Density functional theory of electron transfer beyond the Born-Oppenheimer approximation: Case study of LiF

We perform model calculations for a stretched LiF molecule, demonstrating that nonadiabatic charge transfer effects can be accurately and seamlessly described within a density functional framework. In alkali halides like LiF, there is an abrupt change in the ground state electronic distribution due to an electron transfer at a critical bond length $R=R_c$, where a barely avoided crossing of the lowest adiabatic potential energy surfaces calls the validity of the Born-Oppenheimer approximation into doubt.
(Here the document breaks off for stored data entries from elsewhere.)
Simulation summary

BEEF-vdW gives HfZnAl2 [I4/mmm] (on the lattice of TaZnAl2) a resistivity times mean free path, ρλ (in the basal plane) of 9.704 10⁻¹⁶ Ω m² and a resistivity times mean free path, ρλ (along c) of 9.190 10⁻¹⁶ Ω m².

DFT (PBEsol) predicts that Pt2Cu [#139] has a resistivity times mean free path, ρλ (in the basal plane) of 4.871 10⁻¹⁶ Ω m² and a resistivity times mean free path, ρλ (along c) of 7.430 10⁻¹⁶ Ω m².

r2SCAN meta-GGA predicts that Ta2AuAl [#123] has a resistivity times mean free path, ρλ (in the basal plane) of 9.435 10⁻¹⁶ Ω m² and a resistivity times mean free path, ρλ (along c) of 44.59 10⁻¹⁶ Ω m².

r2SCAN meta-GGA gives Hf2Sb [#139] a resistivity times mean free path, ρλ (in the basal plane) of 18.65 10⁻¹⁶ Ω m² and a resistivity times mean free path, ρλ (along c) of 10.52 10⁻¹⁶ Ω m².

DFT (PBEsol) gives Y2Ir3Cu [#166] a resistivity times mean free path, ρλ (in the basal plane) of 11.70 10⁻¹⁶ Ω m², a resistivity times mean free path, ρλ (along c) of 12.08 10⁻¹⁶ Ω m², a Poisson's ratio (Hill average) of 0.327, a longitudinal speed of sound in a polycrystal of 4.635 km/s, a transverse speed of sound in a polycrystal of 2.352 km/s and an elastic Debye temperature of 305.1 K.

r2SCAN meta-GGA predicts that IrCu [I41/amd] has a resistivity times mean free path, ρλ (in the basal plane) of 8.570 10⁻¹⁶ Ω m² and a resistivity times mean free path, ρλ (along c) of 10.59 10⁻¹⁶ Ω m².

r2SCAN meta-GGA predicts that MgNbGa2 [#123] has a resistivity times mean free path, ρλ (in the basal plane) of 12.33 10⁻¹⁶ Ω m² and a resistivity times mean free path, ρλ (along c) of 9.056 10⁻¹⁶ Ω m².

DFT (PBEsol) gives LaRu2GeAs [#107] a resistivity times mean free path, ρλ (in the basal plane) of 25.48 10⁻¹⁶ Ω m², a resistivity times mean free path, ρλ (along c) of 9.259 10⁻¹⁶ Ω m², a Poisson's ratio (Hill average) of 0.264, a longitudinal speed of sound in a polycrystal of 5.168 km/s, a transverse speed of sound in a polycrystal of 2.925 km/s and an elastic Debye temperature of 368.1 K.

DFT (PBEsol) gives CdAg [I41/amd] (on the lattice of AuAg) a resistivity times mean free path, ρλ (in the basal plane) of 8.296 10⁻¹⁶ Ω m² and a resistivity times mean free path, ρλ (along c) of 7.912 10⁻¹⁶ Ω m².

r2SCAN meta-GGA gives Mg2TiAl [#123] (same cell size and shape as Mg2TiSn) a resistivity times mean free path, ρλ (in the basal plane) of 15.64 10⁻¹⁶ Ω m² and a resistivity times mean free path, ρλ (along c) of 19.86 10⁻¹⁶ Ω m².

DFT (PBEsol) predicts that Ni2CuAl2 [#156] has a resistivity times mean free path, ρλ (in the basal plane) of 7.122 10⁻¹⁶ Ω m², a resistivity times mean free path, ρλ (along c) of 11.51 10⁻¹⁶ Ω m², a Poisson's ratio (Hill average) of 0.328, a longitudinal speed of sound in a polycrystal of 6.096 km/s, a transverse speed of sound in a polycrystal of 3.087 km/s and an elastic Debye temperature of 438.3 K.

AM05 predicts that rock-salt TiC [Fm-3m] (+1.5% uniaxial strain along [001]) has a resistivity times mean free path, ρλ (in the basal plane) of 23.33 10⁻¹⁶ Ω m², a resistivity times mean free path, ρλ (along c) of 23.03 10⁻¹⁶ Ω m², an energy relative to the unstrained cell of 3.172 meV/atom and a uniaxial stress, positive in tension of 6.954 GPa.

vdW-DF2 gives fcc Ir ((111)-plane biaxial strain: +1.6%) a resistivity times mean free path, ρλ (in the basal plane) of 3.908 10⁻¹⁶ Ω m², a resistivity times mean free path, ρλ (along c) of 4.102 10⁻¹⁶ Ω m², an energy relative to the unstrained cell of 13.19 meV/atom and a mean in-plane stress, positive in tension of 8.122 GPa.

DFT (PBEsol) gives LaCu3Si [#99] a resistivity times mean free path, ρλ (in the basal plane) of 14.36 10⁻¹⁶ Ω m², a resistivity times mean free path, ρλ (along c) of 9.497 10⁻¹⁶ Ω m², a Poisson's ratio (Hill average) of 0.329, a longitudinal speed of sound in a polycrystal of 4.762 km/s, a transverse speed of sound in a polycrystal of 2.403 km/s and an elastic Debye temperature of 313.6 K.

r2SCAN meta-GGA predicts that Ba2Ag [#139] has a resistivity times mean free path, ρλ (in the basal plane) of 19.18 10⁻¹⁶ Ω m² and a resistivity times mean free path, ρλ (along c) of 25.94 10⁻¹⁶ Ω m².

r2SCAN meta-GGA predicts that MgScHf [I4mm] has a resistivity times mean free path, ρλ (in the basal plane) of 17.41 10⁻¹⁶ Ω m² and a resistivity times mean free path, ρλ (along c) of 71.76 10⁻¹⁶ Ω m².

r²SCAN+rVV10 gives face-centered cubic Au ((111)-plane biaxial strain: -1.5%) a resistivity times mean free path, ρλ (in the basal plane) of 8.346 10⁻¹⁶ Ω m², a resistivity times mean free path, ρλ (along c) of 8.564 10⁻¹⁶ Ω m² and a mean in-plane stress, positive in tension of -2.495 GPa.

DFT (PBEsol) gives Au3ZnAl2 [#123] a resistivity times mean free path, ρλ (in the basal plane) of 9.650 10⁻¹⁶ Ω m², a resistivity times mean free path, ρλ (along c) of 14.84 10⁻¹⁶ Ω m², a Poisson's ratio (Hill average) of 0.414, a longitudinal speed of sound in a polycrystal of 3.674 km/s, a transverse speed of sound in a polycrystal of 1.405 km/s and an elastic Debye temperature of 189.2 K.

DFT (PBEsol) predicts that Y2AgCu3 [#99] has a resistivity times mean free path, ρλ (in the basal plane) of 12.97 10⁻¹⁶ Ω m², a resistivity times mean free path, ρλ (along c) of 23.03 10⁻¹⁶ Ω m², a Poisson's ratio (Hill average) of 0.364, a longitudinal speed of sound in a polycrystal of 4.176 km/s, a transverse speed of sound in a polycrystal of 1.933 km/s and an elastic Debye temperature of 247.9 K.

r²SCAN+rVV10 predicts that TiZrNi [#107] has a resistivity times mean free path, ρλ (in the basal plane) of 9.917 10⁻¹⁶ Ω m² and a resistivity times mean free path, ρλ (along c) of 13.12 10⁻¹⁶ Ω m².

DFT (PBEsol) gives NbTa4 [I4/mmm] a resistivity times mean free path, ρλ (in the basal plane) of 4.239 10⁻¹⁶ Ω m², a resistivity times mean free path, ρλ (along c) of 4.999 10⁻¹⁶ Ω m², a Poisson's ratio (Hill average) of 0.364, a longitudinal speed of sound in a polycrystal of 4.294 km/s, a transverse speed of sound in a polycrystal of 1.983 km/s and an elastic Debye temperature of 255.6 K.

r2SCAN meta-GGA gives ScW [P4/nmm] a resistivity times mean free path, ρλ (in the basal plane) of 12.98 10⁻¹⁶ Ω m² and a resistivity times mean free path, ρλ (along c) of 35.36 10⁻¹⁶ Ω m².

r2SCAN meta-GGA predicts that MgPd2Zn [#123] has a resistivity times mean free path, ρλ (in the basal plane) of 14.53 10⁻¹⁶ Ω m² and a resistivity times mean free path, ρλ (along c) of 8.557 10⁻¹⁶ Ω m².

r2SCAN meta-GGA gives WCu2Ag [#123] (same cell size and shape as WPd2Ag) a resistivity times mean free path, ρλ (in the basal plane) of 9.457 10⁻¹⁶ Ω m² and a resistivity times mean free path, ρλ (along c) of 17.78 10⁻¹⁶ Ω m².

DFT results

CrSn2, (0001)-cut slab, about 10 Å thick, with Mo for the outermost Cr; DFT-PBEsol; mean distance to the nearest neighbour 2.770 Å; height between the outermost atoms 7.746 Å; distance from a replaced site to the nearest atom of the rest of the film 2.670 Å
cubic Laves phase CaIr2, neutral Vac_Ca, 24-atom cell, Ca-rich; PET-OMAD-S (machine-learned potential); formation energy 3.85 eV
HfZr2N3 (space group Immm); PET-OMAD-S (machine-learned potential); volume 11.6 Å³/atom
ordered AuBr0.5I0.5 (space group Amm2), Se_Br, 1 in 8; DFT-r2SCAN; density of states within about 0.4 eV of the Fermi level 0.206 states/eV per atom
K2O (space group P-3), (0001) surface, 9.1 Å film; DFT-PBE; electron affinity 1.38 eV
zincblende mercury(II) selenide, (110) face, 4.3 Å film; r²SCAN+rVV10; ionization energy 5.56 eV; vs measured: HgSe (F-43m): ionisation energy = 5.8 eV (photoelectric threshold)
MnNbO4 (space group I-4m2), (100) face, 5.9 Å film; DFT-PBE; surface energy 0.52 J/m2
ordered Ga0.75Al0.25P0.5As0.5 (space group P3m1), neutral Vac_Ga (site 3 of 3), 32-atom cell; DFT-PBEsol (remark: doubtful: the moment doesn't fit the electron count, so bands are partly filled on this k-mesh); net spin moment of the cell 0.665 μB; largest spin moment on one atom 0.086 μB
silver orthovanadate (Ag3VO4) (space group P-1), Cl_O (3-fold site), 1 in 16; DFT-r2SCAN; calculated widest gap near the Fermi level 0.933 eV; calculated gap between filled and empty levels 0.000 eV
PbZnO2 (space group P4mm), sheet, 1 layer; DFT-r2SCAN; hole mass (harmonic mean over directions) 0.551 m_e
TiWCN (space group P3m1), (11-20) face, 8.6 Å film; DFT (LDA); density of states within about 0.2 eV of the Fermi level 0.670 states/eV per atom
ordered Sn0.5Si0.5O2 (space group Cmmm); MACE-MPA-0+D3(BJ) (machine-learned potential); volume 10.1 Å³/atom
HfTiBN (space group R3m), neutral Vac_Ti, 28-atom cell; AM05; density of states within about 0.4 eV of the Fermi level 0.301 states/eV per atom
dibismuth tritelluride (Bi2Te3) (space group R-3m), 2D sheet, 2 layers; HSE06@PBE; ionization energy 5.08 eV; vs measured: Bi2Te3 (R-3m): ionisation energy = 5.3 eV (photoemission threshold)
Al3In2GaTe3Se3, 2D sheet; PET-OMat-S (machine-learned potential); energy of mixing from In5GaTe3Se3 and Al5GaTe3Se3 as such sheets -15.22 meV/atom
ordered Ta0.5Nb0.5SSe (space group C2/m), 2D sheet, 1 layer; DFT-PBE; density of states within about 0.2 eV of the Fermi level 0.532 states/eV per atom
ordered In0.5Ga0.5Se0.5Te0.5 (space group R3m); LAK (remark: doubtful: it includes the strain energy of another functional's geometry); formation energy -0.49 eV/atom
FeSe (space group P63/mmc), (10-10) surface, 6.4 Å film; DFT-PBEsol; density of states within about 0.2 eV of the Fermi level 1.235 states/eV per atom; spin polarisation near the Fermi level -48.89 %; largest spin moment on one atom 1.784 μB
Li2PNO6 (space group R32), Mn_Li, 1 in 8; DFT-PBE; lattice constant a 4.936 Å; lattice constant c 15.66 Å; mean distance from the doped site to its 6 nearest neighbours 2.201 Å; change in volume per atom 0.004 %
ordered Ge0.5Si0.5O2 (space group P-42_1m), (100) face, 4.3 Å film; vdW-DF-C09; ionization energy 8.64 eV
TiSiN2O (space group Cc), (010) face, 8.7 Å film; PW91 (remark: doubtful: it includes the strain energy of another functional's geometry); surface energy 1.60 J/m2
CoNiSi4 (space group Pmmn), (100) face, 7.5 Å film; DFT-PBEsol; density of states within about 0.2 eV of the Fermi level 0.406 states/eV per atom
ordered WSe1.5Te0.5 (space group P3m1), As_Se (site 3 of 3), 16.7% As; DFT-PBE (remark: doubtful); net spin moment of the cell 0.073 μB; largest spin moment on one atom 0.046 μB
Zr4CuHg (space group P4/mmm), neutral Vac_Cu, 24-atom cell, from the pure elements; PET-OMat-S (machine-learned potential); formation energy 1.21 eV
HfZrS4 (space group P21/m), In substituting for Zr, 1 in 4; DFT-r2SCAN (remark: doubtful: it includes the strain energy of another functional's geometry); substitution energy 4.93 eV
Ti3CN2 (space group I4/mmm), (001) face, 6.4 Å film; DFT-r2SCAN; density of states within about 0.2 eV of the Fermi level 0.313 states/eV per atom
RuIr (space group P4/mmm), (110) surface, 7.7 Å film; DFT (LDA) (remark: doubtful: it includes the strain energy of another functional's geometry); surface energy 3.61 J/m2
BiSbTe3, neutral Bi_Sb in a sheet, 20-atom cell; DFT-PBEsol; electron affinity 4.34 eV
Mo2SeTe3 (space group P3m1), neutral Te vacancy (site 3 of 3), 24-atom cell; vdW-DF-C09 (remark: doubtful); net spin moment of the cell 0.121 μB; largest spin moment on one atom 0.041 μB
MgAg2 (space group Immm), (001) face, 17.7 Å film; DFT (LDA); work function 4.52 eV
MoP (space group P3m1), Cl substituting for P, 1 in 18; DFT-r2SCAN; lattice constant a 3.239 Å; lattice constant c 3.188 Å; mean distance from the doped site to its 6 nearest neighbours 2.503 Å; change in volume per atom 0.376 %
TiGeSi (space group Fdd2), (010) face, 8.6 Å film; DFT-r2SCAN; calculated band gap 0.00 eV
Computed values

[r2SCAN] Mo3Sb7 (space group Im-3m), -1% uniaxial strain along [001]: cell volume per atom = 22.2 Å^3/atom
[r2SCAN] TaIr3Al2 (space group P4/mmm): elastic tensor component C33 = 430.4 GPa, elastic tensor component C44 = 159.5 GPa, isotropic Poisson ratio (VRH) = 0.274, longitudinal wave velocity of the polycrystalline aggregate = 5.411 km s⁻¹, transverse wave speed c_T in a polycrystalline solid = 3.021 km s⁻¹, elastic Debye temperature θ_D = 413.2 K
[SevenNet-0 (machine-learned potential)] Mg2LiAlTe4 (space group I-42m): arithmetic mean of the Voigt and Reuss shear moduli = 12.27 GPa, Hill-averaged Young's modulus = 32.39 GPa, elastic tensor component C11 = 40.18 GPa, elastic tensor component C12 = 22.03 GPa, elastic tensor component C13 = 26.04 GPa, elastic tensor component C33 = 43.13 GPa
[Stillinger-Weber (force field)] CdS (cadmium monosulfide) (space group R3m), pressurized to 6 GPa: cell volume per atom = 22.8 Å^3/atom [experimental value: CdS (F-43m) at ambient pressure: volume 24.81 Å³/atom (diffraction)]
[PBEsol] ScSeF (space group C2/m) (remark: doubtful: it includes the strain energy of another functional's geometry): heat of formation = -2.60 eV atom⁻¹
[PBEsol] Hf5TaSiC3 (space group P3m1): density of states within about 0.2 eV of the Fermi energy = 0.477 states/eV per atom
[PBEsol] BaLuAgS3 (space group Cmcm), +1% biaxial strain in the (001) plane: hole effective mass (harmonic mean over directions) = 0.515 m_e
[r2SCAN+rVV10] YGaI2Cl2 (space group P-1), (001) biaxial strain, ε_∥ = +2%, ε_⊥ = 0 (remark: doubtful): electron band mass = 1.42 m_e
[LDA] ScRhIn5 (space group P4/mmm): density of states within about 0.2 eV of the Fermi energy = 0.350 states/eV per atom
[mTASK] K4Na2PBi (space group P-6m2): theoretical bandgap energy = 2.54 eV
[r2SCAN] C14H8Se2 (space group P2_1/c) (remark: doubtful): hole effective mass (harmonic mean over directions) = 3.412 m_e
[HSE06] LuAg5 (space group C2/m): heat of formation = -0.11 eV atom⁻¹
[rVV10] C11H15AuCl2N2O2 (space group P1) (remark: doubtful: the cell isn't fully relaxed): cell volume per atom = 9.9 Å^3/atom [experimental value: volume 10.55 Å³/atom (296 K, diffraction)]
[r2SCAN] Ni3Sb2 (space group Ibam), biaxially strained by +2% in the (001) plane: maximum first-shell bond length around nickel = 3.178 angstrom, ε_zz (z normal to the (001) plane) = -1.573 %
[HSE06+D3] 4H-gallium monoselenide: theoretical lowest direct band-gap energy E_dir = 1.929 eV [experimental value: GaSe (P63mc): band gap 3.5 eV (film, 1 layer, 77 K, scanning tunnelling spectroscopy)]
[MS1] Ir3Rh3Pt2Al8 (space group Fmm2), Fmm2-type order, 57% pairs of dissimilar atoms: theoretical bandgap energy = 0.00 eV
[EAM (force field)] CoPd2Ni2 (space group I4mm): elastic tensor component C44 = 82.83 GPa, isotropic Poisson ratio (VRH) = 0.351, longitudinal wave velocity of the polycrystalline aggregate = 4.764 km s⁻¹, transverse wave speed c_T in a polycrystalline solid = 2.282 km s⁻¹, elastic Debye temperature θ_D = 327.2 K
[EAM (force field)] ZrMo3 (space group Fm-3m): longitudinal wave velocity of the polycrystalline aggregate = 6.192 km s⁻¹, transverse wave speed c_T in a polycrystalline solid = 3.154 km s⁻¹, elastic Debye temperature θ_D = 410.2 K
[HSE06] BaAu3Cu2 (space group P6/mmm), with the lattice vectors of BaPt3Cu2: theoretical bandgap energy = 0.00 eV
[r2SCAN] Ta2Se3 (space group P2_1/m), biaxially strained by -3% in the (001) plane: maximum first-shell bond length around selenium = 2.920 angstrom, ε_zz (z normal to the (001) plane) = 2.294 %
[r2SCAN] ZrNi8 (space group I4/mmm): density of states within about 0.2 eV of the Fermi energy = 0.976 states/eV per atom, near-E_F spin polarization = -68.32 %, maximum site-projected spin moment = 0.505 Bohr magnetons
[LDA] Sc2Ag (space group I4/mmm): density of states within about 0.2 eV of the Fermi energy = 1.935 states/eV per atom, avg. Fermi velocity v_F = 1.916 10⁵ m/s
[PBEsol] Sc6Ru4FeCo (space group P4/mmm), +3% axial strain in the [100] direction: density of states within about 0.4 eV of the Fermi energy = 0.899 states/eV per atom, near-E_F spin polarization = -19.97 %, maximum site-projected spin moment = 1.834 Bohr magnetons, uniaxial stress (tension positive) = 5.050 GPa
[r2SCAN] La2PtAu (space group Pmc2_1): calculated density = 10.55 g/cm^3, mean NN distance = 3.053 angstrom, unit-cell parameter a = 4.759 angstrom, cell parameter along the b axis = 5.871 angstrom, c-axis lattice parameter = 7.544 angstrom, mean distance d_avg of the 9 nearest atoms from the Au site = 3.143 angstrom
[PBEsol] CaMg2CdTe3Se (space group C2/m): cell volume per atom = 26.4 Å^3/atom
[SOGGA] ordered Hg0.8Zn0.2Se0.2Te0.8 (space group I-4m2): cell volume per atom = 31.6 Å^3/atom
[PET-OMat-S (machine-learned potential)] BaGa2Te4 (space group Cccm): bulk modulus K = 18 GPa
[r2SCAN] WAs2 (tungsten diarsenide) (space group Pa-3): heat of formation = 0.57 eV atom⁻¹
[HSE06] ordered Zr0.75Ti0.25O2 (space group P-43m), biaxially strained by -1.2% in the (001) plane: calculated density = 5.838 g/cm^3, mean NN distance = 1.982 angstrom, shortest Zr–neighbor distance in the first coordination shell = 2.074 angstrom, maximum first-shell bond length around zirconium = 2.334 angstrom, ε_zz (z normal to the (001) plane) = 0.911 %
[HSE06] Ga3Al3Sb2PAs3 (space group Cm): unit-cell parameter a = 7.091 angstrom, cell parameter along the b axis = 12.29 angstrom, c-axis lattice parameter = 7.093 angstrom, calculated density = 4.496 g/cm^3, mean NN distance = 2.454 angstrom, lattice angle β of the conventional cell = 109.4 degrees
[PBEsol] Cs2CrClBr5 (space group I4mm): cell volume per atom = 31.6 Å^3/atom
[PET-OMat-S (machine-learned potential)] Rh2Sn3Pb (space group Fmm2): arithmetic mean of the Voigt and Reuss shear moduli = 39.88 GPa, Hill-averaged Young's modulus = 105.4 GPa, isotropic Poisson ratio (VRH) = 0.322, longitudinal wave velocity of the polycrystalline aggregate = 3.857 km s⁻¹, transverse wave speed c_T in a polycrystalline solid = 1.978 km s⁻¹, elastic Debye temperature θ_D = 239.5 K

Modeling the $R$-dependent electronic structure of LiF within a two-site Hubbard model, we find that nonadiabatic electron-nuclear coupling produces a sizable elongation of the critical $R_c$ by 0.5 Bohr. This effect is very accurately captured by a simple and rigorously-derived correction, with an $M^{-1}$ prefactor, to the exchange-correlation potential in density functional theory; $M=$ reduced nuclear mass. Since this nonadiabatic term depends on gradients of the nuclear wavefunction and conditional electronic density, $\nabla_R \chi(R)$ and $\nabla_R n(\mathbf{r},R)$, it couples the Kohn-Sham equations at neighboring $R$ points. Motivated by an observed localization of nonadiabatic effects in nuclear configuration space, we propose a local conditional density approximation -- an approximation that reduces the search for nonadiabatic density functionals to the search for a single function $y(n)$.